The chief justice said those laws could be reviewed — and voided — by courts on a piecemeal basis, as those denied equal rights file suit. But he said it would be better for the governor and Arizona lawmakers to repeal the rules and laws that discriminate.
The Legislature “can forestall unnecessary litigation and help ensure that Arizona law guarantees same-sex spouses the dignity and equality the Constitution requires — namely, the same benefits afforded couples in opposite-sex marriages,” Bales wrote.
“We will review the decision,” said Daniel Scarpinato, press aide to Republican Gov. Doug Ducey.
House Speaker J.D. Mesnard, R-Chandler, said he appreciates the justices saying it is up to the Legislature to establish policy.
“But at this point I really don’t know what we will do,” Mesnard said. He said it may be preferable to let individual cases make their way through the courts rather than “open up the whole statute” to look for laws that could be considered discriminatory.
That’s also the assessment of Senate President Steve Yarbrough, R-Chandler. “Whether we choose a massive rewrite of our law or allow real, specific fact situations and disputes to be resolved by the courts is a question that requires careful analysis,” he said.

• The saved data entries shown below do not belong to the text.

Relaxed structures from a DFT study of Re on S's site in free-standing monolayer 2H-MoS2

They can include metastable forms and reference structures, such as a clean host or a free molecule. Learned potentials proposed many of the starting structures, and made any amorphous part.

A slab (Mo36ReS71, charge +2, net moment 1 μB), relaxed in r2SCAN+rVV10:
108
Lattice="19.0338 0 0 -9.5169 16.4837 0 0 0 19" pbc="T T F"
S 0.001 1.829 7.81
S 3.256 1.799 7.883
S 1.574 4.667 7.864
S -7.868 15.514 7.892
S 7.85 15.535 7.868
S 9.527 1.842 8.026
S 12.7 1.846 8.018
S 6.361 1.852 8.004
S 15.882 1.857 7.975
S -1.6 4.549 7.973
S 4.783 4.583 7.972
S 7.948 4.581 8.019
S 11.113 4.58 8.031
S 14.276 4.578 8.02
S -3.181 7.311 8.018
S 3.182 7.342 7.983
S 6.357 7.327 8.006
S 9.529 7.32 8.025
S 12.692 7.317 8.032
S -0.019 7.355 7.98
S -4.765 10.061 8.028
S -1.6 10.078 8.012
S 1.58 10.082 7.998
S 4.76 10.072 8
S 7.937 10.062 8.007
S 11.11 10.058 8.021
S -6.358 12.798 8.008
S -3.177 12.812 8.015
S -0.009 12.825 8.011
S 3.161 12.82 7.998
S 6.335 12.803 7.982
S 9.528 12.798 7.976
S -4.722 15.545 7.979
S -1.581 15.575 8.013
S 1.576 15.577 8.011
S 4.725 15.569 7.98
Mo 1.623 2.769 9.307
Mo 9.511 16.445 9.32
Mo 15.861 0.015 9.498
Mo -1.482 2.689 9.507
Mo 4.735 2.758 9.525
Mo -0.017 5.486 9.496
Mo 3.17 5.479 9.504
Mo 1.583 8.238 9.541
Mo 4.759 13.739 9.541
Mo 7.941 13.744 9.504
Mo 11.08 13.755 9.531
Mo -6.335 16.478 9.489
Mo 6.338 0.01 9.557
Mo 9.516 0.007 9.576
Mo 12.69 0.006 9.561
Mo 14.309 2.748 9.567
Mo 7.933 2.754 9.579
Mo 11.116 2.751 9.586
Mo -3.157 5.466 9.567
Mo 6.346 5.495 9.561
Mo 9.523 5.494 9.586
Mo 12.699 5.489 9.59
Mo -1.592 8.238 9.561
Mo 4.76 8.239 9.555
Mo 7.936 8.239 9.572
Mo 11.106 8.236 9.587
Mo 14.277 8.229 9.587
Mo -3.18 10.986 9.578
Mo -0.006 10.989 9.564
Mo 3.172 10.989 9.556
Mo 6.347 10.988 9.555
Mo 9.518 10.988 9.563
Mo 12.683 10.985 9.582
Mo -4.771 13.738 9.559
Mo -1.595 13.741 9.57
Mo 1.583 13.74 9.564
S 1.532 4.496 11
S 7.969 15.644 11.003
S 3.051 1.794 11.104
S 6.31 1.847 11.107
S 9.52 1.835 11.138
S 12.72 1.829 11.128
S 15.962 1.816 11.081
S -1.525 4.502 11.081
S 4.735 4.581 11.088
S 7.925 4.584 11.135
S 11.111 4.576 11.147
S 14.3 4.564 11.137
S -3.155 7.301 11.129
S 0.002 7.3 11.085
S 3.162 7.296 11.087
S 6.339 7.325 11.121
S 9.515 7.326 11.142
S 12.695 7.32 11.148
S -4.76 10.069 11.14
S -1.586 10.067 11.125
S 1.587 10.064 11.11
S 4.758 10.072 11.113
S 7.928 10.078 11.121
S 11.095 10.076 11.137
S -6.376 12.844 11.111
S -3.186 12.826 11.125
S -0.003 12.822 11.122
S 3.18 12.824 11.11
S 6.363 12.843 11.088
S 9.501 12.841 11.091
S -4.774 15.578 11.091
S -1.598 15.577 11.124
S 1.591 15.57 11.124
S 4.78 15.577 11.085
S -7.964 15.707 11.115
Re 0.638 1.481 11.19

A slab (Mo36ReS71, charge +2, net moment 3 μB), relaxed in r2SCAN+rVV10:
108
Lattice="19.0338 0 0 -9.5169 16.4837 0 0 0 19" pbc="T T F"
S 0.004 1.829 7.823
S 1.577 4.662 7.845
S 7.854 15.534 7.845
S 3.242 1.805 7.89
S 15.879 1.849 7.946
S -1.593 4.554 7.946
S 4.782 4.577 7.939
S 3.183 7.349 7.936
S -0.017 7.355 7.942
S 6.329 12.799 7.935
S 9.53 12.801 7.94
S -7.873 15.521 7.89
S 4.724 15.568 7.941
S 6.363 1.842 7.975
S 9.526 1.838 7.991
S 12.701 1.843 7.986
S 7.951 4.576 7.98
S 11.117 4.576 7.997
S 14.282 4.575 7.991
S -3.176 7.31 7.987
S 6.359 7.324 7.96
S 9.532 7.317 7.983
S 12.698 7.315 7.997
S -4.76 10.062 7.992
S -1.601 10.08 7.976
S 1.577 10.086 7.955
S 4.758 10.073 7.952
S 7.94 10.062 7.96
S 11.115 10.057 7.98
S -6.345 12.8 7.975
S -3.179 12.818 7.984
S -0.014 12.828 7.974
S 3.156 12.822 7.954
S -4.736 15.555 7.968
S -1.587 15.575 7.984
S 1.573 15.576 7.976
Mo 1.617 2.784 9.334
Mo 9.5 16.439 9.334
Mo 3.17 0.002 9.485
Mo 6.34 0.008 9.534
Mo 9.516 0.006 9.541
Mo 12.685 0.002 9.524
Mo -1.505 2.7 9.48
Mo 11.116 2.744 9.549
Mo 14.31 2.743 9.535
Mo 4.755 2.755 9.505
Mo 7.934 2.753 9.542
Mo -3.151 5.466 9.535
Mo 0 5.5 9.467
Mo 3.171 5.501 9.464
Mo 6.35 5.493 9.516
Mo 9.527 5.494 9.545
Mo -4.75 8.232 9.55
Mo -1.59 8.243 9.524
Mo 1.586 8.244 9.497
Mo 4.764 8.243 9.505
Mo 7.935 8.239 9.524
Mo 11.109 8.233 9.545
Mo -3.178 10.987 9.542
Mo -0.003 10.993 9.523
Mo 3.168 10.991 9.508
Mo 6.346 10.983 9.505
Mo 9.52 10.985 9.517
Mo 12.686 10.983 9.543
Mo -4.768 13.736 9.534
Mo -1.597 13.742 9.537
Mo 1.581 13.736 9.523
Mo 4.756 13.735 9.496
Mo 7.923 13.734 9.464
Mo 11.094 13.737 9.505
Mo 6.338 16.481 9.467
Mo 12.7 5.488 9.554
S 15.957 1.803 11.047
S -1.514 4.509 11.047
S 1.562 4.555 10.981
S 4.74 4.592 11.048
S 0.009 7.314 11.05
S 3.168 7.314 11.045
S 6.352 12.83 11.044
S 9.496 12.83 11.048
S 4.773 15.566 11.049
S 7.939 15.6 10.98
S 3.079 1.828 11.058
S 6.325 1.846 11.082
S 9.52 1.833 11.1
S 12.718 1.823 11.089
S 7.925 4.586 11.091
S 11.11 4.575 11.105
S 14.304 4.562 11.098
S -3.151 7.305 11.09
S 6.34 7.327 11.07
S 9.514 7.328 11.094
S 12.696 7.321 11.105
S -4.758 10.07 11.101
S -1.582 10.072 11.085
S 1.59 10.068 11.065
S 4.758 10.073 11.061
S 7.927 10.077 11.07
S 11.094 10.075 11.092
S -6.367 12.831 11.083
S -3.182 12.825 11.094
S -0.001 12.821 11.083
S 3.178 12.82 11.065
S -4.777 15.579 11.072
S -1.595 15.574 11.094
S 1.59 15.564 11.085
S -7.974 15.653 11.059
Re 0.534 1.521 11.177

A slab (Mo36ReS71, net moment 3 μB), relaxed in r2SCAN+rVV10:
108
Lattice="19.0338 0 0 -9.5169 16.4837 0 0 0 19" pbc="T T F"
S 0 1.831 7.787
S 3.209 1.817 7.827
S 15.829 1.818 7.829
S -1.592 4.614 7.829
S 1.592 4.616 7.827
S -7.902 15.544 7.829
S 7.902 15.544 7.828
S 6.355 1.833 7.9
S 9.517 1.833 7.915
S 12.68 1.833 7.9
S 4.766 4.582 7.894
S 7.934 4.58 7.916
S 11.101 4.58 7.916
S 14.269 4.582 7.895
S -3.179 7.333 7.901
S 3.18 7.333 7.9
S 6.348 7.327 7.916
S 9.517 7.326 7.922
S 12.687 7.327 7.917
S 0 7.352 7.884
S -4.76 10.072 7.916
S -1.588 10.08 7.909
S 1.589 10.08 7.908
S 4.76 10.072 7.915
S 7.931 10.07 7.916
S 11.104 10.07 7.917
S -6.342 12.81 7.902
S -3.167 12.815 7.909
S 0 12.82 7.912
S 3.168 12.815 7.908
S 6.342 12.811 7.9
S 9.518 12.812 7.895
S -4.736 15.554 7.884
S -1.579 15.566 7.909
S 1.58 15.566 7.908
S 4.737 15.554 7.884
Mo 0.001 -0.001 9.334
Mo -1.584 2.746 9.337
Mo 1.588 2.748 9.332
Mo 3.172 0.001 9.404
Mo 15.863 0 9.405
Mo 4.749 2.744 9.436
Mo 14.286 2.744 9.437
Mo -3.164 5.487 9.437
Mo 0 5.493 9.405
Mo 3.164 5.487 9.436
Mo -7.933 13.747 9.438
Mo 7.934 13.747 9.437
Mo 6.345 0 9.454
Mo 9.517 0 9.469
Mo 12.69 0 9.454
Mo 7.929 2.747 9.469
Mo 11.107 2.747 9.469
Mo 6.342 5.492 9.466
Mo 9.517 5.493 9.476
Mo 12.693 5.492 9.467
Mo -4.757 8.239 9.47
Mo -1.586 8.241 9.455
Mo 1.587 8.241 9.454
Mo 4.757 8.239 9.469
Mo 7.931 8.242 9.476
Mo 11.104 8.242 9.476
Mo -6.345 10.991 9.47
Mo -3.172 10.988 9.469
Mo 0 10.988 9.467
Mo 3.173 10.989 9.469
Mo 6.346 10.991 9.469
Mo 9.517 10.992 9.467
Mo -4.759 13.735 9.455
Mo -1.586 13.736 9.467
Mo 1.587 13.736 9.467
Mo 4.759 13.736 9.454
S 3.096 1.825 10.956
S 6.323 1.831 11.01
S 9.518 1.831 11.025
S 12.712 1.831 11.01
S 15.938 1.824 10.958
S -1.542 4.516 10.958
S 1.542 4.514 10.956
S 4.74 4.568 11.002
S 7.925 4.576 11.027
S 11.11 4.576 11.027
S 14.295 4.567 11.003
S -3.161 7.306 11.011
S 0.001 7.304 10.992
S 3.162 7.306 11.01
S 6.34 7.321 11.027
S 9.517 7.325 11.033
S 12.695 7.321 11.028
S -4.758 10.073 11.026
S -1.585 10.066 11.021
S 1.586 10.066 11.02
S 4.759 10.073 11.025
S 7.932 10.079 11.027
S 11.102 10.079 11.028
S -6.356 12.839 11.011
S -3.177 12.824 11.021
S 0.001 12.82 11.023
S 3.178 12.824 11.02
S 6.356 12.839 11.01
S 9.517 12.842 11.003
S -7.963 15.639 10.958
S -4.777 15.579 10.992
S -1.592 15.57 11.02
S 1.593 15.57 11.02
S 4.777 15.578 10.992
S 7.964 15.637 10.956
Re 0.01 1.83 11.213

A slab (Mo36ReS71, charge +1, net moment 2 μB), relaxed in r2SCAN+rVV10:
108
Lattice="19.0338 0 0 -9.5169 16.4837 0 0 0 19" pbc="T T F"
S 0.005 1.835 7.821
S 15.79 1.807 7.894
S -1.576 4.662 7.863
S -7.85 15.534 7.861
S 7.874 15.521 7.896
S 3.165 1.848 7.952
S 6.338 1.843 7.994
S 9.506 1.838 8.003
S 12.666 1.841 7.984
S 1.598 4.562 7.954
S 4.756 4.578 7.998
S 7.92 4.579 8.008
S 11.086 4.58 7.994
S 14.255 4.581 7.957
S -3.179 7.347 7.958
S 3.179 7.314 7.997
S 6.34 7.317 8.009
S 9.505 7.32 8
S 12.678 7.327 7.98
S 0.017 7.356 7.957
S -4.756 10.073 7.974
S -1.577 10.084 7.975
S 1.6 10.079 7.992
S 4.761 10.061 8.006
S 7.923 10.059 7.997
S 11.098 10.064 7.981
S -6.328 12.801 7.957
S -3.156 12.82 7.974
S 0.012 12.825 7.99
S 3.176 12.814 7.997
S 6.345 12.798 7.988
S 9.508 12.803 7.958
S -4.72 15.565 7.954
S -1.573 15.574 7.989
S 1.582 15.572 7.995
S 4.729 15.551 7.975
Mo 17.425 2.776 9.34
Mo -9.499 16.454 9.339
Mo 3.186 0.004 9.479
Mo 6.348 0.002 9.537
Mo 12.689 0.008 9.543
Mo 15.861 0.002 9.485
Mo 1.51 2.701 9.485
Mo 4.732 2.745 9.542
Mo 14.279 2.752 9.513
Mo -3.167 5.497 9.486
Mo 0.01 5.499 9.482
Mo 3.157 5.471 9.544
Mo 12.687 5.496 9.535
Mo -4.759 8.242 9.529
Mo -1.583 8.244 9.519
Mo 1.59 8.241 9.54
Mo 11.099 8.24 9.545
Mo -6.343 10.987 9.529
Mo -3.169 10.989 9.532
Mo 0.006 10.991 9.543
Mo 9.517 10.987 9.536
Mo -7.924 13.737 9.484
Mo -4.753 13.736 9.517
Mo -1.58 13.739 9.542
Mo 4.767 13.734 9.545
Mo 7.939 13.743 9.517
Mo 9.518 0.005 9.555
Mo 7.919 2.749 9.561
Mo 11.098 2.752 9.555
Mo 6.335 5.489 9.566
Mo 9.51 5.494 9.56
Mo 4.755 8.231 9.564
Mo 7.927 8.237 9.562
Mo 3.178 10.988 9.557
Mo 6.348 10.984 9.558
Mo 1.593 13.74 9.552
S 15.953 1.83 11.05
S -1.549 4.541 10.997
S -7.939 15.616 10.991
S 3.085 1.81 11.06
S 6.317 1.826 11.104
S 9.512 1.834 11.114
S 12.708 1.844 11.094
S 1.525 4.51 11.062
S 4.733 4.563 11.111
S 7.924 4.576 11.121
S 11.109 4.584 11.108
S 14.296 4.585 11.066
S -3.164 7.31 11.068
S -0.003 7.31 11.069
S 3.155 7.303 11.106
S 6.339 7.32 11.122
S 9.52 7.327 11.114
S 12.695 7.326 11.093
S -4.757 10.073 11.086
S -1.587 10.067 11.088
S 1.585 10.069 11.104
S 4.759 10.068 11.117
S 7.94 10.076 11.11
S 11.107 10.078 11.093
S -6.352 12.835 11.067
S -3.177 12.822 11.087
S 0.002 12.821 11.102
S 3.182 12.825 11.109
S 6.367 12.834 11.096
S 9.535 12.837 11.067
S -4.77 15.571 11.067
S -1.59 15.568 11.102
S 1.594 15.574 11.107
S 4.777 15.581 11.076
S 7.974 15.661 11.055
Re -0.46 1.557 11.179

A slab (Mo36ReS71, charge +1, net moment 2 μB), relaxed in r2SCAN+rVV10:
108
Lattice="19.0338 0 0 -9.5169 16.4837 0 0 0 19" pbc="T T F"
S -0.01 1.838 7.817
S 3.24 1.809 7.894
S 1.573 4.666 7.864
S -7.876 15.521 7.891
S 7.852 15.538 7.866
S 6.362 1.845 7.988
S 9.524 1.842 8.007
S 12.692 1.846 7.998
S 15.864 1.852 7.953
S -1.601 4.569 7.952
S 4.775 4.583 7.96
S 7.944 4.582 7.999
S 11.109 4.582 8.011
S 14.273 4.581 7.999
S -3.182 7.318 7.996
S 6.352 7.329 7.985
S 9.524 7.322 8.003
S 12.69 7.32 8.01
S -0.019 7.363 7.956
S 3.178 7.351 7.961
S -4.762 10.063 8.004
S -1.599 10.084 7.991
S 1.577 10.09 7.977
S 4.756 10.078 7.979
S 7.932 10.066 7.984
S 11.107 10.061 7.997
S -6.343 12.798 7.984
S -3.174 12.817 7.995
S -0.011 12.83 7.992
S 3.157 12.825 7.979
S 6.329 12.807 7.963
S 9.521 12.805 7.959
S -4.728 15.552 7.973
S -1.583 15.576 7.997
S 1.573 15.579 7.994
S 4.721 15.57 7.959
Mo 1.598 2.775 9.337
Mo 9.504 16.457 9.338
Mo 3.171 0 9.481
Mo 6.342 0.01 9.544
Mo 12.685 0.007 9.542
Mo 15.85 0.01 9.483
Mo -1.513 2.708 9.483
Mo 14.299 2.749 9.545
Mo 4.747 2.753 9.516
Mo -3.161 5.476 9.543
Mo -0.014 5.506 9.48
Mo 3.165 5.5 9.488
Mo 6.343 5.498 9.539
Mo -1.592 8.246 9.539
Mo 1.581 8.248 9.52
Mo 4.757 8.246 9.533
Mo 7.931 8.243 9.549
Mo -0.007 10.995 9.544
Mo 3.168 10.994 9.535
Mo 6.343 10.992 9.533
Mo 9.515 10.99 9.538
Mo -4.767 13.734 9.542
Mo 1.58 13.743 9.546
Mo 4.753 13.741 9.522
Mo 7.925 13.744 9.49
Mo 11.096 13.741 9.513
Mo 9.513 0.008 9.559
Mo 7.931 2.755 9.559
Mo 11.111 2.752 9.566
Mo 9.52 5.497 9.564
Mo 12.696 5.492 9.568
Mo 11.104 8.24 9.563
Mo 14.277 8.234 9.563
Mo -3.179 10.99 9.556
Mo 12.685 10.985 9.556
Mo -1.594 13.743 9.553
S 1.543 4.543 10.992
S 7.946 15.628 10.998
S -7.975 15.653 11.046
S 3.067 1.822 11.051
S 6.319 1.845 11.097
S 9.518 1.837 11.119
S 12.715 1.831 11.108
S 15.949 1.817 11.061
S -1.528 4.516 11.06
S 4.732 4.586 11.069
S 7.921 4.587 11.113
S 11.107 4.58 11.125
S 14.298 4.568 11.113
S -3.157 7.308 11.106
S 0 7.315 11.069
S 3.16 7.313 11.07
S 6.335 7.329 11.097
S 9.512 7.331 11.117
S 12.692 7.324 11.123
S -4.761 10.071 11.116
S -1.587 10.072 11.104
S 1.585 10.071 11.09
S 4.755 10.077 11.09
S 7.926 10.082 11.097
S 11.093 10.08 11.11
S -6.367 12.835 11.094
S -3.184 12.827 11.108
S -0.003 12.824 11.104
S 3.176 12.826 11.091
S 6.353 12.841 11.072
S 9.501 12.84 11.068
S -4.781 15.58 11.074
S -1.597 15.577 11.109
S 1.589 15.572 11.106
S 4.772 15.577 11.072
Re 0.45 1.579 11.183

A slab (Mo36ReS71, charge +1), relaxed in r2SCAN+rVV10:
108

Court records show that Kimberly and Suzan McLaughlin, legally married in California in 2008, agreed to have a child through artificial insemination using an anonymous sperm donor.
Kimberly became pregnant in 2010. The couple moved to Tucson, entered into a joint parenting agreement and executed mirror wills, declaring they were to be equal parents to the child. After the 2011 birth, Suzan stayed home and cared for the boy while Kimberly worked as a physician. When he was nearly 2, Kimberly moved out, taking him with her and cutting off his contact with Suzan.

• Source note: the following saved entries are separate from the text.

Relaxed surfaces of Hf5TaGe4 (P4/m)

Miller indices refer to the conventional cell with roughly a = 7.0 Å, c = 3.6 Å. A slab's termination, or an adsorbate's site, needn't be the most stable one. Unless it was free, the lattice is the bulk crystal's, which may come from another functional.

A (121) slab (32 Ge, 40 Hf and 8 Ta atoms), relaxed in RPBE:
80
Lattice="10.3469 0 0 4.873 15.1115 0 0 0 24.7074" pbc="T T F"
Hf 5.333 14.927 7.789
Ge 10.96 4.454 8.221
Ge 4.597 0.654 8.259
Ge 12.219 8.218 8.266
Ge 8.249 12.009 8.279
Hf 7.303 1.089 8.537
Hf 4.592 8.687 8.548
Ge 13.365 13.514 8.536
Ge 5.732 5.951 8.631
Hf 2.277 2.114 8.78
Ge 9.777 2.179 8.814
Hf 9.935 9.699 8.785
Ta 5.324 3.255 8.932
Hf 8.037 4.39 8.866
Ge 7.062 9.799 8.878
Ta 12.897 10.818 8.946
Hf 5.338 12.011 8.93
Hf 2.954 5.66 9.162
Hf 10.586 13.224 9.195
Hf 7.57 14.222 9.782
Hf 10.488 6.61 9.913
Hf 7.353 7.722 10.666
Hf 10.123 0.15 10.76
Ge 3.385 3.563 10.848
Ge 4.581 7.268 10.886
Ge 11.006 11.12 10.868
Ge 12.212 14.839 10.895
Hf 4.996 1.185 11.075
Ta 7.906 2.451 11.139
Hf 12.616 8.762 11.076
Hf 10.849 3.621 11.154
Ta 5.208 9.994 11.187
Hf 8.144 11.223 11.171
Ge 8.581 5.166 11.362
Ge 9.727 8.857 11.433
Ge 2.145 1.314 11.479
Hf 5.747 4.786 11.478
Hf 13.367 12.35 11.498
Ge 5.848 12.703 11.474
Hf 2.688 5.797 12.305
Hf 10.396 13.34 12.402
Ge 6.065 2.712 13.228
Ge 7.236 6.434 13.234
Hf 10.063 6.787 13.209
Hf 7.337 14.351 13.229
Ge 3.356 10.28 13.275
Ge 14.85 13.971 13.345
Hf 4.94 7.914 13.536
Ta 7.876 9.143 13.521
Hf 7.708 0.404 13.553
Ta 10.651 1.574 13.568
Hf 3.215 2.84 13.632
Hf 10.815 10.375 13.631
Ge 11.219 4.298 13.812
Ge 12.425 8.017 13.84
Ge 8.503 11.869 13.821
Ge 4.826 0.462 13.859
Hf 8.435 3.875 13.947
Hf 5.731 11.415 14.041
Hf 12.943 12.527 14.794
Hf 5.514 4.915 14.926
Hf 2.498 5.913 15.513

Suzan filed for divorce and sought parenting time, citing the law that says the husband is the presumed parent of a child born within 10 months of a marriage. When a trial judge agreed to let the case proceed, Kimberly appealed, saying the law applies only when the other spouse is a man.

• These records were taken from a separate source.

Relaxed structures: amorphous SiO2/HfO2 with an oxide layer of 50% Ho and 50% Zr

Each slab has the added oxide between SiO2 below and HfO2 above. Learned potentials melted, quenched and relaxed it. DFT then relaxed only its middle, for up to 12 steps.

A slab (Hf24Ho4O110Si24Zr4), relaxed in r2SCAN:
166
Lattice="10.5 0 0 0 10.5 0 0 0 29" pbc="T T F"
O 6.88 1.986 5.167
O 9.453 3.037 5.157
O 0.9 5.006 5.26
O 8.8 5.603 5.381
O 7.811 8.13 5.402
O 8.746 0.333 5.54
O 3.539 5.602 5.558
Si 8.409 1.913 5.743
O 6.226 5.941 5.66
O 4.389 0.881 5.819
Si 9.922 4.499 5.777
O 1.839 7.519 5.771
O 4.967 3.49 5.866
Si 2.026 5.938 6.024
Si 7.684 6.596 6.003
Si 5.539 1.998 6.09
O 10.185 8.838 6.089
O 2.057 10.131 6.071
Si 4.941 5.082 6.177
Si 8.664 9.329 6.15
Si 1.22 8.806 6.514
Si 3.386 0.126 6.861
O 8.416 2.32 7.314
O 10.035 4.465 7.406
O 3.985 9.291 7.547
O 5.978 1.661 7.636
O 1.813 5.718 7.625
O 7.998 6.759 7.618
O 8.048 9.364 7.67
O 4.933 5.23 7.78
O 3.024 1.074 8.104
O 1.264 8.725 8.135
O 1.68 3.224 8.203
Si 0.859 4.606 8.32
O 5.887 7.891 8.329
Si 7.259 2.281 8.429
Si 7.469 8.053 8.47
Si 4.512 8.521 8.848
Si 2.796 2.327 9.067
O 6.684 3.692 9.057
Si 5.208 4.395 9.129
O 4.091 3.253 9.254
O 10.343 0.197 9.444
O 3.662 7.332 9.511
Si 0.711 9.294 9.54
O 7.918 1.443 9.645
O 0.522 5.127 9.774
O 7.767 7.827 10.013
O 4.542 9.737 9.98
O 10.304 8.179 10.271
Si 9.14 0.726 10.436
O 2.888 1.46 10.488
O 4.957 5.26 10.513
O 1.978 9.51 10.491
Si 3.281 10.4 10.763
Si 3.992 6.583 10.911
Si 8.884 8.363 11.038
Si 1.183 5.009 11.242
O 8.582 9.931 11.214
O 2.575 5.941 11.428
O 1.791 3.562 11.477
O 9.697 1.68 11.632
O 4.72 7.408 12.052
O 10.477 5.47 12.178
O 8.841 7.58 12.418
O 3.563 10.278 12.372
Ho 3.557 3.886 12.641
O 6.362 9.753 13.016
Si 9.183 1.65 13.181
Si 9.512 6.299 13.174
O 7.566 1.872 13.298
O 8.252 5.371 13.61
Si 2.838 0.39 13.736
Hf 4.859 8.639 13.744
O 2.907 2.043 13.804
O 9.335 0.208 13.945
O 2.377 4.779 14.036
O 1.436 10.223 13.964
O 9.711 2.909 14.065
O 5.317 3.455 14.18
Zr 7.452 3.7 14.292
O 10.479 6.87 14.317
O 3.459 7.451 14.509
Zr 7.324 10.254 14.602
O 4.075 0.048 14.765
Ho 1.202 3.128 15.091
Zr 1.835 6.564 15.106
O 6.166 8.588 15.28
Zr 4.58 2.062 15.483
Hf 0.063 9.89 15.541
O 6.431 1.258 15.737
O 0.619 1.207 16.065
O 1.309 8.369 16.067
O 8.596 9.443 16.104
O 7.449 4.012 16.168
O 1.21 4.934 16.237
O 2.909 2.345 16.552
Ho 6.908 8.242 17.418
O 5.304 3.094 17.588
O 5.516 6.472 17.645
O 2.814 6.618 17.703
O 0.371 9.982 17.802
O 2.942 10.051 17.791
Hf 1.7 1.211 17.874
Ho 6.851 1.501 17.929
Hf 6.729 4.819 17.872
O 5.813 10.083 17.909
O 0.671 3.101 18.015
O 0.305 6.751 18.004
O 8.085 6.248 18.097
Hf 1.755 8.353 18.103
Hf 1.441 5.063 18.177
O 8.743 1.152 18.777
O 7.936 3.529 18.84
O 8.421 8.584 19.112
O 3.17 1.505 19.312
O 3.081 4.673 19.333
Hf 4.329 6.618 19.269
Hf 4.399 10.034 19.302
Hf 9.714 2.917 19.388
Hf 4.339 3.08 19.419
Hf 9.449 6.824 19.389
Hf 9.685 10.055 19.415
O 3.177 8.315 19.579
O 0.511 1.255 19.849
O 5.689 1.402 19.844
O 5.663 4.845 19.779
O 0.057 4.881 19.795
O 5.636 8.242 19.799
O 0.445 8.374 19.878
O 4.484 3.078 21.492
O 9.734 3.074 21.484
O 4.484 6.579 21.491
O 9.732 6.577 21.484
O 4.486 10.081 21.492
O 9.735 10.079 21.488
O 1.764 3.08 21.68
O 7.013 3.081 21.686
O 1.764 6.578 21.684
O 7.014 6.582 21.691
O 1.765 10.077 21.683
O 7.015 10.083 21.686
Hf 0.65 1.328 21.965
Hf 5.899 1.331 21.975
Hf 0.651 4.827 21.966
Hf 5.902 4.831 21.976
Hf 0.652 8.328 21.968
Hf 5.902 8.332 21.974
Hf 3.235 3.078 23.075
Hf 8.489 3.078 23.073
Hf 3.238 6.577 23.076
Hf 8.492 6.579 23.076
Hf 3.237 10.078 23.075
Hf 8.489 10.081 23.075
O 9.787 1.329 23.444
O 9.787 4.826 23.441
O 4.535 8.328 23.448
O 9.787 8.324 23.444
O 2.092 1.331 23.491
O 4.535 1.328 23.452
O 7.344 1.332 23.5
O 2.092 4.828 23.497
O 4.536 4.83 23.451
O 7.346 4.829 23.502
O 2.093 8.329 23.498
O 7.346 8.335 23.502

A slab (Hf24Ho4O110Si24Zr4), relaxed in r2SCAN:
166
Lattice="10.5 0 0 0 10.5 0 0 0 30" pbc="T T F"
O 8.882 0.385 5.366
O 0.942 1.291 5.46
O 3.593 0.827 5.593
O 0.524 9.231 5.589
O 6.196 0.616 5.679
O 0.556 6.672 5.821
Si 10.387 0.167 5.946
O 2.601 3.229 6.102
Si 7.65 1.052 6.212
Si 2.325 1.642 6.202
O 7.774 2.646 6.159
O 9.667 4.363 6.318
O 2.803 8.039 6.325
Si 1.197 8.036 6.442
O 5.389 7.23 6.508
Si 4.857 0.524 6.577
O 7.023 5.058 6.582
Si 8.195 3.984 6.938
O 4.294 5.002 6.913
Si 0.125 5.529 6.887
Si 5.708 5.776 7.17
Si 4.173 8.086 7.186
Si 2.924 4.26 7.317
O 4.696 9.592 7.278
O 1.544 5.079 7.547
O 10.269 0.291 7.557
O 7.701 0.554 7.764
O 2.305 1.253 7.806
O 4.858 1.587 7.835
O 9.619 6.216 7.981
O 0.794 8.129 8.039
O 8.339 3.732 8.535
O 8.791 8.791 8.461
Si 8.999 10.402 8.467
Si 3.509 1.893 8.712
O 3.242 3.494 8.722
O 3.883 7.493 8.68
Si 9.894 7.629 8.717
O 5.988 5.991 8.758
Si 5.012 6.932 9.668
O 9.24 0.494 9.966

But Bales said applying the law in a gender-specific fashion in the wake of the U.S. Supreme Court decision violates the Equal Protection Amendment of the U.S. Constitution.
“Denying same-sex couples the same legal treatment in marriage and all the benefits afforded opposite-sex couples works a grave and continuing harm on gays and lesbians in various ways — demeaning them, humiliating and stigmatizing their children and family units, and teaching society that they are inferior in important respects,” the Arizona chief justice said.
Writing separately, Justice Clint Bolick said he agrees that, given the facts of this case, Suzan McLaughlin is entitled to be seen as the boy’s legal parent in the pending divorce case. But he declined to conclude that the paternity laws as written are unconstitutional and said there is no basis for the court to extend its reach to same-sex marriages.
Arizona had a now-overturned 2008 voter-approved ban on same-sex marriage.